Curated by: Luigi Canali De Rossi

Friday, November 7, 2008

Video Metadata Key Strategic Importance For Online Video Publishers - Part 2

Sponsored Links

Video metadata can break or make your online video success opportunities. By understanding what video metadata is and how it needs to be used, you can significantly affect the way your video content is managed, distributed and found online.

Photo credit: badboo

But should metadata be authored by people, as is most of the video production process, or should it be automated? What are the costs involved in doing this?

Here is the second part of this report (Part 1)

Intro by Daniele Bazzano


The Currency Of Internet Video - Part 2

The Science - and Art - of Metadata Creation


Given the importance of metadata to Internet video, thoughtful consideration needs to be given to what constitutes good metadata.

While enabling video search and interactivity required for quality Internet experiences, metadata is needed not only to maintain the original intent of the video, but also enhance the experience in ways not possible with traditional video distribution. Beyond that, metadata can enhance the Internet video experience in ways yet to be conceived.

Metadata authoring is a topic unto itself and the subject of many technical papers and industry initiatives, which are beyond the scope of this paper.

In order to convey the essence of what constitutes good metadata, we'll rely on a simple illustrative example that addresses a common consideration in authoring metadata - should metadata be authored by people, as is most of the video production process, or should it be automated.


Example - Manual and Automated Metadata

Figure 4

Let's consider searching for a cameo appearance by Brad Pitt in an episode of the NBC sitcom, 'Friends'. Assuming a number of Friends fans have not already spent their valuable time to do this and post it on YouTube, this requires a few things.

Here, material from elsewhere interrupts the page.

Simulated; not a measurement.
{"formula": "ZnPdPt2O6", "space_group": "Cmmm", "property": "shifts of the vibrations at Γ with pressure", "method": {"name": "harmonic modes at Γ, from force constants by perturbation theory in r²SCAN, in cells with 2% less and more volume, with the shape and atoms relaxed", "program": "The DFT code, with our own scripts for the modes and their slopes", "known_error": "In our tests on 14 insulators without moments, half of 62 measured slopes, all under 10 cm⁻¹ per GPa, were met within 0.4, and nine in ten within 1.1."}, "notes": ["A Grüneisen parameter is −d ln ν/d ln V, and a slope is that times the frequency over the bulk modulus, both at zero pressure and 0 K.", "In our tests, two codes' Grüneisen parameters differed by up to 0.15 for lines above 170 cm⁻¹, and mostly by up to 0.4 for those from 90 to 150, and none under 90 was compared. For a line near 90 cm⁻¹ that pressure softens fast, they were −5.9 and −4.4.", "Polar modes are taken at their transverse frequencies.", "The values leave out spin–orbit coupling.", "The remaining notes are on the crystal's structure and ground state.", "The gap of an oxide of Zn, Cd, In or tetravalent Sn in r²SCAN is often half the real one."], "structure": {"cell": {"a": 7.097, "b": 9.95, "c": 3.156}, "sites": [["Zn", "2a", 0, 0, 0], ["Pd", "2b", 0.5, 0, 0], ["Pt", "4f", 0.25, 0.25, 0.5], ["O", "4j", 0, 0.1494, 0.5], ["O", "8p", 0.2108, 0.3719, 0]], "relaxed_in": "r²SCAN", "starting_structure": "a calculated one, made by putting other elements into a structure from the Materials Project or the Crystallography Open Database and relaxing it with the learned potential PET-OMat"}, "values": {"highest_mode_slope_cm-1_per_GPa": 5.1, "highest_mode_gruneisen_parameter": 1.5, "least_gruneisen_parameter_of_modes_from_50_cm-1": 0.5, "modes": [{"frequency_cm-1": 95, "symmetry": "B3u", "allowed_in": "infrared", "gruneisen_parameter": 3.9, "slope_cm-1_per_GPa": 1.7, "kinetic_energy_and_motion": "Zn 84%"}, {"frequency_cm-1": 126, "symmetry": "B1u", "allowed_in": "infrared", "gruneisen_parameter": 2.7, "slope_cm-1_per_GPa": 1.6, "kinetic_energy_and_motion": "Zn 86%"}, {"frequency_cm-1": 128, "symmetry": "Au", "allowed_in": "neither Raman nor infrared", "gruneisen_parameter": 0.5, "slope_cm-1_per_GPa": 0.3, "kinetic_energy_and_motion": "Pt 91%"}, {"frequency_cm-1": 129, "symmetry": "B2u", "allowed_in": "infrared", "gruneisen_parameter": 2.5, "slope_cm-1_per_GPa": 1.5, "kinetic_energy_and_motion": "Zn 50%, Pt 34%"}, {"frequency_cm-1": 164, "symmetry": "B3u", "allowed_in": "infrared", "gruneisen_parameter": 1.4, "slope_cm-1_per_GPa": 1.0, "kinetic_energy_and_motion": "Pt 81%"}, {"frequency_cm-1": 165, "symmetry": "B1u", "allowed_in": "infrared", "gruneisen_parameter": 0.8, "slope_cm-1_per_GPa": 0.6, "kinetic_energy_and_motion": "Pd 74%, Pt 23%"}, {"frequency_cm-1": 208, "symmetry": "B2u", "allowed_in": "infrared", "gruneisen_parameter": 2.11, "slope_cm-1_per_GPa": 2.0, "kinetic_energy_and_motion": "Pt 54%, Zn 39%"}, {"frequency_cm-1": 236, "symmetry": "B3u", "allowed_in": "infrared", "gruneisen_parameter": 1.23, "slope_cm-1_per_GPa": 1.3, "kinetic_energy_and_motion": "Pd 61%, Pt 28%"}, {"frequency_cm-1": 274, "symmetry": "B2u", "allowed_in": "infrared", "gruneisen_parameter": 1.48, "slope_cm-1_per_GPa": 1.9, "kinetic_energy_and_motion": "Pd 65%, Pt 31%"}, {"frequency_cm-1": 284, "symmetry": "B3g", "allowed_in": "Raman", "gruneisen_parameter": 1.38, "slope_cm-1_per_GPa": 1.8, "kinetic_energy_and_motion": "O 100%"}, {"frequency_cm-1": 296, "symmetry": "B1g", "allowed_in": "Raman", "gruneisen_parameter": 1.21, "slope_cm-1_per_GPa": 1.6, "kinetic_energy_and_motion": "O 100%"}, {"frequency_cm-1": 366, "symmetry": "Ag", "allowed_in": "Raman", "gruneisen_parameter": 1.39, "slope_cm-1_per_GPa": 2.4, "kinetic_energy_and_motion": "O 100%"}, {"frequency_cm-1": 387, "symmetry": "B1u", "allowed_in": "infrared", "gruneisen_parameter": 1.23, "slope_cm-1_per_GPa": 2.2, "kinetic_energy_and_motion": "O 94%"}, {"frequency_cm-1": 427, "symmetry": "B2u", "allowed_in": "infrared", "gruneisen_parameter": 0.75, "slope_cm-1_per_GPa": 1.5, "kinetic_energy_and_motion": "O 97%"}, {"frequency_cm-1": 488, "symmetry": "Ag", "allowed_in": "Raman", "gruneisen_parameter": 1.38, "slope_cm-1_per_GPa": 3.1, "kinetic_energy_and_motion": "O 100%"}, {"frequency_cm-1": 518, "symmetry": "B3u", "allowed_in": "infrared", "gruneisen_parameter": 1.23, "slope_cm-1_per_GPa": 2.9, "kinetic_energy_and_motion": "O 81%"}, {"frequency_cm-1": 536, "symmetry": "B2u", "allowed_in": "infrared", "gruneisen_parameter": 1.21, "slope_cm-1_per_GPa": 3.0, "kinetic_energy_and_motion": "O 85%, Pt 15%"}, {"frequency_cm-1": 560, "symmetry": "B3g", "allowed_in": "Raman", "gruneisen_parameter": 1.46, "slope_cm-1_per_GPa": 3.8, "kinetic_energy_and_motion": "O 100%; stretches Pt–O"}, {"frequency_cm-1": 572, "symmetry": "B2g", "allowed_in": "Raman", "gruneisen_parameter": 1.49, "slope_cm-1_per_GPa": 3.9, "kinetic_energy_and_motion": "O 100%; stretches Pt–O"}, {"frequency_cm-1": 609, "symmetry": "Au", "allowed_in": "neither Raman nor infrared", "gruneisen_parameter": 1.37, "slope_cm-1_per_GPa": 3.9, "kinetic_energy_and_motion": "O 91%; stretches Pt–O"}, {"frequency_cm-1": 621, "symmetry": "B1u", "allowed_in": "infrared", "gruneisen_parameter": 1.35, "slope_cm-1_per_GPa": 3.9, "kinetic_energy_and_motion": "O 89%; stretches Pt–O"}, {"frequency_cm-1": 622, "symmetry": "B3u", "allowed_in": "infrared", "gruneisen_parameter": 1.81, "slope_cm-1_per_GPa": 5.2, "kinetic_energy_and_motion": "O 96%; stretches Pt–O"}, {"frequency_cm-1": 630, "symmetry": "B1g", "allowed_in": "Raman", "gruneisen_parameter": 1.76, "slope_cm-1_per_GPa": 5.1, "kinetic_energy_and_motion": "O 100%; stretches Pt–O"}, {"frequency_cm-1": 692, "symmetry": "B1g", "allowed_in": "Raman", "gruneisen_parameter": 1.43, "slope_cm-1_per_GPa": 4.6, "kinetic_energy_and_motion": "O 100%; stretches Pd–O and Pt–O"}, {"frequency_cm-1": 704, "symmetry": "B2u", "allowed_in": "infrared", "gruneisen_parameter": 1.48, "slope_cm-1_per_GPa": 4.8, "kinetic_energy_and_motion": "O 91%; stretches Pd–O and Pt–O"}, {"frequency_cm-1": 725, "symmetry": "Ag", "allowed_in": "Raman", "gruneisen_parameter": 1.42, "slope_cm-1_per_GPa": 4.8, "kinetic_energy_and_motion": "O 100%; stretches Pd–O and Pt–O"}, {"frequency_cm-1": 732, "symmetry": "B3u", "allowed_in": "infrared", "gruneisen_parameter": 1.5, "slope_cm-1_per_GPa": 5.1, "kinetic_energy_and_motion": "O 90%; stretches Pd–O and Pt–O"}], "bulk_modulus_GPa": 216, "percent_change_of_axes_for_1_percent_of_volume": {"a": 0.36, "b": 0.3, "c": 0.34}}, "ground_state": {"method": "r²SCAN", "program": "dft", "energy_above_hull_meV_per_atom": 0, "magnetic_order": "none"}, "notes_on_the_results": {"notes": ["A separate calculation of its harmonic spectrum, by frozen waves, found no imaginary mode at its own wavevectors."]}, "run_times": {"this_property": ["r²SCAN relaxation in a fixed cell, 6 runs (10 atoms, 360 k-points): from 6 s (1 step) to 15 s (4 steps) on 16 vCPUs (AMD EPYC), summing to 58 s.", "r²SCAN DFPT Γ-point phonons with their ground state, 3 runs (10 atoms, 240 k-points): 28 to 59 s each on 16 vCPUs (Intel Xeon), summing to 2.3 min.", "Together these used 53 vCPU-minutes."]}}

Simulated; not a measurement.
{"formula": "MnPdSb6", "space_group": "C2/m", "property": "relaxed structure and formation energy", "method": {"name": "r²SCAN+rVV10", "program": "dft"}, "notes": ["A learned potential took the relaxation's first steps, and DFT finished it. No distortion of lower symmetry was looked for, except any that an order of spins or orbitals brings, so the crystal may be unstable against one.", "The values with spin–orbit coupling rest on a further run, with no atom moved and the spins started along c. All the others leave it out.", "The hull is built from a list of measured and predicted phases of these elements, in the same method. Most of those were relaxed by a learned potential and then loosely by DFT, which in a few left the potential's cell as it was.", "In our tests the cohesive energies of 22 transition metals missed by 0.4 eV per atom on average, and a compound carries its elements' errors in proportion.", "The states at the Fermi level are averaged over about 0.1 eV.", "A label such as Sb1 counts that element's sites, in the structure's order.", "Our list of phases has no other structure of this formula, so none was compared.", "r²SCAN+rVV10 can give a metal moments that are too large, or that the real one lacks, and can choose the wrong order."], "values": {"formation_energy_eV_per_atom": -0.16, "energy_above_hull_meV_per_atom": 33, "cohesive_energy_eV_per_atom": 3.24, "band_gap_eV": 0.0, "states_at_fermi_level_per_eV_per_atom": 0.43, "unenhanced_sommerfeld_coefficient_mJ_per_K2_per_mol_of_atoms": 1.01, "density_g_per_cm3": 7.03, "volume_Å3_per_atom": 26.34, "magnetic_order": "antiferromagnetic", "kind_of_order_is_decided_in_this_method": true, "net_moment_μB_per_formula_unit": 0.0, "formation_energy_with_spin_orbit_eV_per_atom": -0.157, "band_gap_with_spin_orbit_eV": 0.0, "states_at_fermi_level_with_spin_orbit_per_eV_per_atom": 0.43, "dimensions_of_bonding": 3, "is_polar": false, "nearest_neighbours_Å": {"Mn–Sb": 2.67, "Pd–Sb": 2.68}, "neighbours": {"Mn": "6 Sb (2 at 2.67 and 4 at 2.68 Å) [octahedron, angles 84 to 96°]", "Pd": "6 Sb (2 at 2.68 and 4 at 2.69 Å) [octahedron, angles 84 to 96°]", "Sb1": "2 Pd at 2.68 Å and 2 Sb at 2.89 and 2.96 Å", "Sb2": "2 Mn at 2.68 Å and 2 Sb at 2.89 and 2.96 Å", "Sb3": "1 Mn at 2.68 Å, 1 Pd at 2.69 Å and 2 Sb at 2.89 and 2.96 Å", "Sb4": "1 Mn at 2.67 Å, 1 Pd at 2.69 Å and 2 Sb at 2.89 and 2.96 Å"}, "lowest_mixture_of_other_formulas": [{"formula": "PdSb2", "space_group": "Pa-3", "share_of_atoms": 0.375, "formation_energy_eV_per_atom": -0.353, "structure_is_from": "the Materials Project"}, {"formula": "Sb", "share_of_atoms": 0.375}, {"formula": "MnSb", "space_group": "P6_3/mmc", "share_of_atoms": 0.25, "formation_energy_eV_per_atom": -0.24, "structure_is_from": "the Materials Project"}], "energy_above_that_mixture_meV_per_atom": 33}, "structure": {"cell": {"a": 13.408, "b": 9.444, "c": 9.452, "beta": 135.24}, "sites": [["Mn", "4e", 0.25, 0.25, 0], ["Pd", "4f", 0.25, 0.25, 0.5], ["Sb", "4i", 0.1561, 0, 0.308], ["Sb", "4i", 0.157, 0, 0.0027], ["Sb", "8j", 0.0013, 0.3469, 0.8449], ["Sb", "8j", 0.1531, 0.1565, 0.6535]], "relaxed_in": "r²SCAN+rVV10", "before_relaxation": {"source": "a calculated one from the Alexandria database", "space_group": "C2/m", "cell": {"a": 13.244, "b": 9.387, "c": 9.359, "beta": 134.89}, "sites": [["Mn", "4e", 0.25, 0.25, 0], ["Pd", "4f", 0.25, 0.25, 0.5], ["Sb", "4i", 0.1521, 0, 0.3052], ["Sb", "4i", 0.1698, 0, 0.0107], ["Sb", "8j", 0.0085, 0.3438, 0.8473], ["Sb", "8j", 0.1557, 0.1612, 0.6643]]}}, "notes_on_the_results": {"notes": ["The formation energy is relative to antiferromagnetic δ-Mn (lower in r²SCAN+rVV10 than its usual form), fcc Pd (ferromagnetic in r²SCAN+rVV10, unlike the real metal; the moments lower that metal by about 10 meV per Pd atom) and rhombohedral Sb.", "The relaxed crystal is itself among the listed phases, one from Alexandria."], "on_the_method": {"known_error": "On compounds with a large volume per atom in our tests, it missed measured formation enthalpies by 0.06 eV per atom and volumes by 1.7% on average. Its competing phases and elements may have used any of our builds. Put on one zero, their energies agreed within 0.13 meV per atom in nine of ten, but about one magnetic run in fifty ended in another state."}}, "run_times": {"relaxation_and_ground_state": ["The learned potential PET-OMat, first guess at the structure, which DFT may not use (16 atoms): 8 s on 4 vCPUs (AMD EPYC).", "r²SCAN+rVV10 single point, 15 runs (spin-polarised): from 10 s (16 atoms, 3×3×3 k-mesh) to 57 s (32 atoms, 48 k-points, light settings) on 16 vCPUs (AMD EPYC), summing to 7.0 min.", "r²SCAN+rVV10 relaxation, 3 runs (16 atoms, spin-polarised): from 56 s (105 k-points, 7 steps) to 76 s (6×6×6 k-mesh, 6 steps) on 16 vCPUs (AMD EPYC), summing to 3.4 min.", "r²SCAN+rVV10 single point with band energies (16 atoms, 6×6×6 k-mesh, bands at 299 k-points, spin-polarised): 2.0 min on 16 vCPUs (AMD EPYC).", "r²SCAN+rVV10 single point with density of states (16 atoms, 45 k-points, 360-point k-mesh for the density of states, spin-polarised): 55 s on 16 vCPUs (AMD EPYC).", "r²SCAN+rVV10+SOC single point with density of states (16 atoms, 45 k-points, 360-point k-mesh for the density of states): 1.8 min on 16 vCPUs (AMD EPYC).", "Together these used 4.1 vCPU-hours."]}}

It requires metadata for the episode in which Brad Pitt appears.

Given his celebrity, it is most likely that Brad Pitt is listed in the content description metadata that was created during production. This data was entered by someone on the production team.

Thereafter, it is possible that a user searching for this episode may watch the entire episode, and the metadata has done its job. More likely, the user may want to watch only the scenes where Brad Pitt appears in the episode. Since the final packaged video does not have the original time code the editors used to edit the video, this information is lost and must be recreated.

In order to search for Brad Pitt within the episode, advanced facial recognition software may be deployed that is trained to recognize Brad Pitt. Assuming it can do the job, it will identify the first frame and subsequent frames that Brad Pitt appears in. Scene change detection software may then be deployed to detect a scene change before the first Brad Pitt frame and mark that as the start of the clip. It may detect the next scene change to mark the end of the clip.

Theoretically, this seems to do the job - provided the technologies work reliably. The most well developed of such technologies - speech to text - works less than 100% reliably (generally considered to be 95% in the best case, but reportedly at 50% on broader scale), so the first concern would be whether the technology worked in identifying Brad Pitt. Since he is a well known face, let's assume the system can be trained rigorously in this exemplary case, but it's still a less than perfect chance. Moreover, training systems to perform voice, face and object recognition is time consuming, requiring tremendous upfront investment of time and resources.

The second concern is whether the resulting clip or clips were watchable from a cinematic experience

  1. Are the scene changes correct, in addition to accurate?
  2. Did the scene boundaries interrupt key dialog?
  3. Do we know the context within which Brad Pitt is introduced into the show?

These are just some of the considerations.

Conceivably, a better place to start the clip was the prior scene, or maybe further into the scene. A person can make this decision very quickly and intuitively, whereas automation can lead to not only a suboptimal result, but it may also be grossly inaccurate. Finally, a person would need to review and potentially edit the work of a machine.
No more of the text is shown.